Lack of asynchronous file I/O is rarely a problem, though,
assuming you’re accessing a local filesystem (in fact, it can be a good
idea not to use asynchronous file I/O at all). Small file requests are
likely to be served from an operating system or hard-drive cache and so
be brief and CPU-bound; large file I/O requests are going to seriously
limit concurrency if not broken up or throttled in some way, no matter
what the threading model. A more insidious blocking issue arises if
you’re using a FileStream
on a UNC network path: the solution is
instead to use lower-level networking classes (such as those described)

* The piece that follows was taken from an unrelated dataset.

DFT results

At the PET-OMat-S+D3(BJ) (machine-learned potential) level, Br(Te) in W2Mo2S7Te (Pm) (1/4 substitution) shows a ΔE_sub of -0.19 eV.
According to rev-vdW-DF2, the (010) facet of ordered Cd0.8Zn0.2Te (Cm) (4.5 Å thick film) has a calculated Eg (direct) of 2.024 eV. Experimentally, Cd0.8Zn0.2Te (alloy, F-43m) has an optical gap of 1.57 eV (300 K, transmission cut-on energy, optical transmission).
At the DFT (r2SCAN) level, the (11-20) facet of ZnGeN2 (R3m) (6.4 Å thick film) shows an ionization potential of 5.72 eV.
At the HISS level, USeO5 (P21/m) shows a calculated E_gap of 5.15 eV.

for communicating between computers.
Chapter 21 described three analogous techniques—all of which coalesce many tasks onto a few threads:
ThreadPool.RegisterWaitForSingleObject
The producer/consumer queue
The threading and system timers
ThreadPool.RegisterWaitForSingleObject
can be helpful in implementing the asynchronous method
pattern. A custom producer/consumer queue can provide a complete
alternative—with your own pool of workers—but is of no help if you want
to interoperate with the .NET Framework (e.g., to read from a NetworkStream
). The threading and system
timers are excellent if your work is executed in a periodic fashion,
rather than in response to requests.